There is something inherently sad (in my opinion) about taking posters down off the walls. This week marked the last days of class at school. Students took their last final exams yesterday. There will be two graduation ceremonies, and time in our classrooms to make ready for the summer, and then we’ll be done. And we’ll go.
I’m sitting in my classroom, staring at empty, bare walls. The room looks shabbier without the student work and the posters and the quotes brightening up the space. And emptier. It feels empty in here, and I don’t like it. After several long weeks of students bouncing off the walls (sometimes literally) and me leaving school exhausted after the effort of keeping them on task, today, I miss them already.
I would like, right now, to hear shouts of “Valla pupii!” (whatever that means) and “u mad bro?” and “Qué ready!” I wouldn’t even mind supervising a rambunctious play fight or two. I already miss their laughter, their energy, their enthusiasm for life.
There was a time when I actually liked packing. Packing used to signify I was going on a vacation, and I liked planning what I would need and making the most of the space in my suitcase. Packing was easy and fun when I was a little kid. It’s not so fun now. Now, more often than not, packing signifies ending one chapter of life and moving on to another. It involves deciding what is important enough to accompany me and what gets left behind or tossed in the trash. Suddenly cleaning out my desk at school seems a decidedly unsavory task.
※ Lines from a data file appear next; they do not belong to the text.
La2MnIr2 (Immm) by DFT-r2SCAN => N(E_F) with SOC 0.68 per eV per atom, E_coh (SOC) 5.39 eV/atom
Y₃SnTe₂ (C2/c) by r2SCAN+rVV10 => N(E_F) with SOC 0.32 per eV per atom
Li6Pt2Cu (R-3m) by DFT-r2SCAN => N(E_F) with SOC 0.26 per eV per atom, E_coh (SOC) 3.00 eV/atom
KBeCrTe₃ (Cmcm) by r2SCAN+rVV10 => N(E_F) with SOC 0.15 per eV per atom
UFe2Ni (P4/mmm) by DFT-r2SCAN => N(E_F) with SOC 0.82 per eV per atom
Mg₂AgAu₂ (P4/mbm) by DFT-r2SCAN => N(E_F) with SOC 0.31 per eV per atom
Au₈Zn₃In₂ (Cmmm) by DFT-r2SCAN => N(E_F) with SOC 0.36 per eV per atom
V2AuGa (P4/nmm) by DFT-r2SCAN => N(E_F) with SOC 0.77 per eV per atom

Simulation summary

We ran r2SCAN+D4 on Al (aluminum) (Fm-3m, cubic) and found that its volume is 15.7 Å^3/atom. When Al (Fm-3m) is measured, the volume is 16.60 Å³/atom (diffraction).
When Li2SbAsO6 (R3, rhombohedral) is calculated with DFT-r2SCAN, the volume is 10.3 Å^3/atom.
We ran DFT-PBE on D1a MoNi4 and found that its volume is 11.7 Å^3/atom. In the lab, MoNi4 (I4/m) shows a volume of 11.66 Å³/atom (diffraction).
We ran PBE+D3(BJ) on GaS (P-6m2) and found that its volume is 21.4 Å^3/atom. When GaS (P63/mmc) is measured, the volume is 21.57 Å³/atom (diffraction).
Simulation summary

* ScRuNiGa in F-43m, on the lattice of ScRuNiAl: r²SCAN+rVV10 total magnetic moment per atom 0.00 μ_B/atom
* TaCo2In in Fm-3m, on the lattice of TaRu2In: LDA total magnetic moment per atom 0.47 μ_B/atom
* CrMo2Fe6Si3 (chromium molybdenum iron silicide) in Immm: GGA-PBEsol total magnetic moment per atom 0.46 μ_B/atom
* FeGa2Al6 in P-62m: HISS total magnetic moment per atom 0.06 μ_B/atom
* intermetallic YNi2Al3 in P6/mmm, same cell size and shape as YPd2Al3: LDA (VWN) total magnetic moment per atom 0.00 μ_B/atom
* intermetallic Cu2NiCo in P4/mmm: HSE total magnetic moment per atom 0.83 μ_B/atom
* NbNiCo4 in F-43m: WC total magnetic moment per atom 0.62 μ_B/atom
* Gd3Rb2TlS6 in C2/m: GGA-PBEsol total magnetic moment per atom 1.75 μ_B/atom
* L12 FePd3 in Pm-3m: GGA-PBEsol total magnetic moment per atom 1.07 μ_B/atom [experiment: saturation moment per atom = 1.1 μB (Cu3Au type, polycrystal, atomically ordered, extrapolated to 0 K, magnetisation)]
* intermetallic Mn2CoSn in F-43m, (111) plane strained biaxially by +1%: r²SCAN (remark: doubtful: a reported test of magnetic order or of stability may not show what is said of it) total magnetic moment per atom 2.25 μ_B/atom [experiment: unstrained Mn2CoSn (F-43m): saturation moment per atom = 0.745 μB (polycrystal, 5 K, SQUID)]
* intermetallic MnFe2Pb3 in Cmmm: HSE03 total magnetic moment per atom 1.59 μ_B/atom
* NbMoSeTe3 in P3m1, +1.5% biaxial strain in the (0001) plane: rVV10 (remark: doubtful: two programs disagree under rVV10) total magnetic moment per atom 0.10 μ_B/atom
* intermetallic MgCo2Al3 in P4/mmm, same cell size and shape as MgRu2Al3: HSE total magnetic moment per atom 0.31 μ_B/atom
* FeZnP2O7 in P1: GGA-PBEsol total magnetic moment per atom 0.36 μ_B/atom
* intermetallic RhAu in I4_1/amd: r²SCAN total magnetic moment per atom 0.55 μ_B/atom
* Co2LaSiAs in I4mm: r²SCAN+SOC total magnetic moment per atom 0.34 μ_B/atom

Part of me wants to scream, “But I don’t want to go!” I feel, these days, like I’m mentally scrabbling at the rocky soil of a cliff with my fingernails, striving for purchase, trying to stay where I am. But I’m simply being lifted away, not able to hold on. It’s time for this part of my life to be over, and my time in Puerto Rico and at my school is coming to an end. I know, in the logical part of my brain, that I will probably find beauty, and fulfillment, and joy in my next location, and that two years from now, I’ll be reluctant to leave a different school and different students. But unfortunately, that knowledge doesn’t make it much easier for me to get through the end of this year, right now.